A friend petitioned me to write an essay about Cancel Culture, and I was eager to deliver on the request. Cancel Culture is something I have been paying close attention to for 4 years now (if your mind is drawing connections you are correct. Trump’s election got me paying attention to many things), but as I began writing the essay I could not figure out where to start. When that happens, I usually just write what is on my mind and the beginning will appear, but upon doing that I also found that I still have questions about Cancel Culture and I need to think about it more before I write that essay. In my musings and research about the topic of Cancel Culture, I came across a number of things I would like to write about, but many of them involve introducing a comparison between the Post-Modernist Movement (for lack of a better term) and the Cultural Revolution in China in the 1960s and 1970s.

“History does not repeat, though it sometimes rhymes.”

– Anonymous

In 1966, Mao Zedong, Chairman of the Chinese Communist Party (CCP), sanctioned a revolution to combat his waning power and influence after the tremendous blunder that was the Great Leap Forward (a series of economic initiatives that led to famine and death). The stated goal was to preserve communism by purging the remnants of capitalism and Chinese traditions. Mao gave power to student-led paramilitary revolutionaries, known as Red Guards, and they did the work of destroying the old culture and ushering in the new.
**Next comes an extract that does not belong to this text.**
First-principles data

bare (110) face of NiAl, Ga atom (bonded to 3 Cl, and to Ni of the surface) of intact adsorbed GaCl3, at a coverage of 1.08/nm²; r2SCAN on r2SCAN+rVV10 geometries (remark: at best metastable, as a reacted form is lower); Ga Bader charge (ground state) 1.11 e; Q_Bader of Ga (final state, incl. core-hole charge) 1.15 e; Bader electrons gained by the adsorbate upon core-hole creation (overestimates the charge transfer) 0.86
Ti8C5 [R-3m]; rev-vdW-DF2 (remark: not checked against measurements); enthalpy of formation at 298 K (harmonic approximation) -0.818 eV atom⁻¹
gaseous SnMe(SiH3), name: methyl(silyl)tin; binary-encounter-Bethe (BEB) theory on Hartree-Fock orbitals with an ωB97M-V threshold (remark: not checked against measurements); Maxwellian EII rate coefficient at kT_e = 2 eV 9.7e-16 m³/s; Maxwellian EII rate coefficient at kT_e = 3 eV 5.5e-15 m³/s; Maxwellian EII rate coefficient at kT_e = 5 eV 2.7e-14 m³/s; Maxwellian EII rate coefficient at kT_e = 10 eV 1.1e-13 m³/s
α-cristobalite SiO2(101) with 4.9 single silanols per nm², reaction O-SiH(NMe2)2* + H2O2 → O-Si(NMe2)2(OH)* + H2O (oxidant's insertion; following O-H* + SiH(NMe2)3 → O-SiH(NMe2)2* + HNMe2; the grafted Si is bonded to one O of the surface), 1.63 nm² cell; ωB97M-V//r2SCAN+rVV10 (remark: not checked against measurements); ΔE‡ (from the adsorbed state) 1.60 eV; apparent barrier referenced to separated reactants 0.86 eV; ΔE‡_rev (adsorbed products) 6.25 eV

One strategy explicitly laid out by the CCP was the destruction of the “Four Olds”. This referred to Old Customs, Old Culture, Old Habits, and Old Ideas all of which were to be replaced by “New” counterparts. In the first two years of the revolution, the Red Guards destroyed books, art, and museums. They renamed streets and destroyed statues. The destruction escalated to the point where they were destroying people’s personal property such as religious texts or genealogy books (These were books families would keep as records of their genealogical history). The police were directed to step aside and allow the Red Guards to carry out their revolution, and Mao stated, “It is right to rebel”.
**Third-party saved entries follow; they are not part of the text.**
Simulation summary

[HISS] CsHgBrI2 (P21/m), (010) slab, 10.1 Å film: calculated smallest direct gap = 3.652 eV
[LDA] SbSeCl (P63mc), sheet, 3 layers: calculated smallest direct gap = 0.424 eV
[HSE] KLiS, (100)-oriented film, about 13 Å thick: calculated smallest direct gap = 3.448 eV
[r²SCAN] Mg3WO6 (P21/c): calculated smallest direct gap = 3.669 eV
[HSE] CsNa2Bi (Fm-3m), (110) slab, 5.7 Å film: calculated smallest direct gap = 0.418 eV
[HSE] Ge6SnTe8 (R-3), two-dimensional (2D) nanosheet, 2 layers: calculated smallest direct gap = 0.682 eV
[r²SCAN+D3(BJ)] SnPtSSe3 (Cm), two-dimensional (2D) nanosheet, 1 layer: calculated smallest direct gap = 1.623 eV
[HSE06+D3(BJ)] W2Mo3S10 (Cm), two-dimensional (2D) nanosheet, 2 layers: calculated smallest direct gap = 2.183 eV [experimental value: Mo0.6W0.4S2 (alloy, P63/mmc): optical gap = 1.83 eV (film, 5.2 nm, A exciton peak in optical transmission)]
[HSE03+SOC] In2SnS (I-42d), (110) surface, 6.6 Å film: calculated smallest direct gap = 0.569 eV
[r²SCAN+D3(BJ)] MgCu2GeSe4 (I-42m), (100) slab, 8.6 Å film: calculated smallest direct gap = 0.964 eV
[HSE] KSnF3 (R-3), (10-11) surface, 10.7 Å film: calculated smallest direct gap = 4.756 eV
[GGA-PBEsol] CsRb4F5 (C2/m), (100) slab, 5.8 Å film: calculated smallest direct gap = 3.510 eV
[HISS] RbK4F5 (C2/m), (100) slab, 11.0 Å film: calculated smallest direct gap = 6.508 eV
[GGA-PBEsol] Sr2CdO3 (Immm), (100) slab, 10.6 Å film: calculated smallest direct gap = 0.762 eV
[HSE06+D3] MgAu2F8 (C2/m), two-dimensional (2D) nanosheet, 1 layer: calculated smallest direct gap = 4.161 eV
[HSE06+D3] CaS2O6 (R3), two-dimensional (2D) nanosheet, 1 layer: calculated smallest direct gap = 7.733 eV
[HSE] TlCdBr3 (Pnma), (010) slab, 4.1 Å film: calculated smallest direct gap = 4.732 eV
[HSE] chalcopyrite GaAlAs2 (I-42d), (110) surface, 14.0 Å film: calculated smallest direct gap = 2.015 eV
[HSE] MgBeCd2Te4 (Cm), (010) slab, 11.0 Å film: calculated smallest direct gap = 2.596 eV
[WC] Zn2AlNO2 (Cmc21): calculated smallest direct gap = 1.723 eV
[GGA-PBEsol] NaGeBiTe3 (P3m1), (11-20) surface, 8.6 Å film: calculated smallest direct gap = 1.090 eV
[rVV10] HfTiS4 (C2/m): calculated smallest direct gap = 0.276 eV
[GGA-PBEsol] ZnGaAsS (R3m): calculated smallest direct gap = 0.895 eV
[r²SCAN] InGa4As4Sb (Imm2), (100) slab, 8.3 Å film: calculated smallest direct gap = 0.996 eV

This reminds me very much of what we are experiencing today. I can easily draw parallels between BLM and the Red Guards: young passionate people who are interested in destroying the old culture and ideology and replacing with new culture and ideology. The actions of the Red Guards remind me of the protests for the removal of statues that recently swept across America (watch for a second wave of that), and the destruction of statues that were not being removed by local governments. The calling off of police reminds me of the strategy employed by many of our cities who were experiencing rioting and looting, most remarkably Portland, OR where the mayor has, for years, encouraged his police not to get involved in BLM and Antifa demonstrations (they also take a minimal role when right wing groups travel into the city to scuffle with Antifa). The endorsement from Mao reminds me of members of the democratic party using soft and sometimes encouraging language about the rioters.
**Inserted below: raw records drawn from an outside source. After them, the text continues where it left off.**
DFT results

| Compound | Symmetry | System | experiment | Functional | Remark | Result |
|---|---|---|---|---|---|---|
| In4TeS3 | - | sheet | - | PBEsol | doubtful | electron affinity 3.89 eV |
| CuPt-type InAlP₂ | - | (112̄0) face, 4.0 Å film | - | PBE+D3(BJ) | - | ionization potential 5.76 eV |
| orthorhombic tellurium (Te) | Cmmm | (100) face, 6.8 Å film | - | r2SCAN | doubtful | density of states within about 0.2 eV of the Fermi level 0.320 states/eV per atom |
| cubic intermetallic LiAg₇ | Fm3̄m | Ni_{Ag} center (next to 12 Ag), 1 in 28 | - | LDA | - | substitution energy 0.60 eV |
| cubic titanium (Ti) | Fm3̄m | - | Ti (P63/mmc): volume 17.66 Å³/atom (diffraction) | MACE-MPA-0 (machine-learned potential) | - | volume 17.4 Å³ per atom |
| Al3P2As | P3m1 | (11-20) surface, 3.9 Å film | - | LDA | - | ionization potential 6.06 eV |
| rock-salt columbium carbide | - | - | a = 4.454 Å, density 7.85 g/cm³ (face-centred cubic, theoretical density) | PBE | - | lattice constant a 4.483 Å; density 7.733 g/cm³; mean distance to the nearest neighbour 2.242 Å; mean distance from C to its 6 nearest neighbours 2.242 Å |
| orthorhombic intermetallic MgCuAg | Imma | - | - | r2SCAN | doubtful: it includes the strain energy of another functional's geometry | energy of mixing from MgCu2 and MgAg2 in the Fd-3m structure 30.03 meV/atom |
| In3ScAl2N6 | P31m | Hg substituting for In, 1 in 9 | - | r2SCAN | - | net spin moment of the cell 1 μB; largest spin moment on one atom 0.206 μB |
| IrTe2 | Pa-3 | - | IrTe2 (C2/m): band gap 0 eV (a metal, no gap) | PBE | - | theoretical band gap 0.00 eV |
| tetragonal vanadium iron nitride VFeN₂ | P4̄m2 | W_{V} center, 1 in 8 | - | PBEsol | - | substitution energy 1.70 eV |
| tetragonal WGeSi | I4mm | - | - | MACE-MPA-0 (machine-learned potential) | - | bulk modulus 214 GPa |
| TiTaWN3 | P3m1 | neutral O interstitial, 24-atom cell | - | PBEsol | doubtful: the average over energy may be far from the value at the Fermi level itself, and can even change the other way | density of states within about 0.4 eV of the Fermi level 0.243 states/eV per atom |
| rhombohedral hafnium chloronitride (HfNCl) | R3̄m | neutral V_{Hf} center, under +1.6% of biaxial strain in the (0001) plane (on the ordered crystal's own axes), 24-atom cell, from the pure elements | - | r2SCAN+rVV10 | doubtful: it includes the strain energy of another functional's geometry | defect formation energy 12.52 eV |
| rutile chromium(IV) oxide | P4₂/mnm | (001) face, 7.2 Å film | - | r2SCAN | - | electron affinity 6.31 eV |
| orthorhombic magnesium titanium nitride MgTiN₂ | Pnma | vanadium-on-Ti substitution, 25% V | - | r2SCAN | - | net spin moment of the cell 1 μB; largest spin moment on one atom 0.792 μB |
| MnFe3Pt5Ni7 | P2 | - | - | PBEsol | - | mean distance from Fe to its 12 nearest neighbours 2.586 Å; mean distance from Mn to its 12 nearest neighbours 2.623 Å |
| monoclinic TiGe₂O₆ | C2 | (001) face, 17.3 Å film | - | r2SCAN+rVV10 | - | theoretical band gap 4.20 eV |
| CrMnSe2 | P-3m1 | (10-10) surface, 9.9 Å film | - | PBE | not the ground state | density of states within about 0.2 eV of the Fermi level 0.567 states/eV per atom; spin polarisation near the Fermi level 4.93 %; largest spin moment on one atom 3.996 μB |
| Nb2Se3SBr4 | Cm | - | - | PBE | - | theoretical band gap 0.78 eV |
| trigonal intermetallic Pd₂AuInSn | P3m1 | Fe_{Pd} center (next to 3 Au, 2 In, 3 Pd and 3 Sn), 1 in 12 | - | r2SCAN | doubtful | net spin moment of the cell 2.542 μB |
| KTiSe2 | R3m | (11-20) surface, 7.5 Å film | - | PBE | - | ionization potential 2.33 eV |
| tetragonal intermetallic AgCuIn₄ | I422 | - | - | PBE | - | energy of formation -0.01 eV per atom |
| tetragonal Zn₅S₃Se₂ | I4̄m2 | - | - | r2SCANh+D4 | - | theoretical widest gap near the Fermi level 2.897 eV; theoretical gap between filled and empty levels 2.897 eV |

The Red Guard was effectively a mob that was given free rein to terrorize and brutalize the Chinese people and culture. It is no surprise that these mobs did not become less violent over time, but rather more violent. Public opinion of the Red Guards fell as the violence increased, and they had suddenly become less useful to Mao. The military was brought in to forcibly suppress the Red Guards and this obviously did not happen cleanly. The Red Guards fought back and eventually the movement was destroyed and the People’s Liberation Army performed mass executions on Red Guards. I will make no case for any sort of “rhyme” of this that would happen in America, but I think it brings up important points for two groups to consider. The governmental party thinking of allying with the revolutionaries who have a history of violence, and what it will look like when they must be reined in. The revolutionaries who receive governmental endorsement, and how much they can trust the government to endorse their movement as far as they believe it needs to go.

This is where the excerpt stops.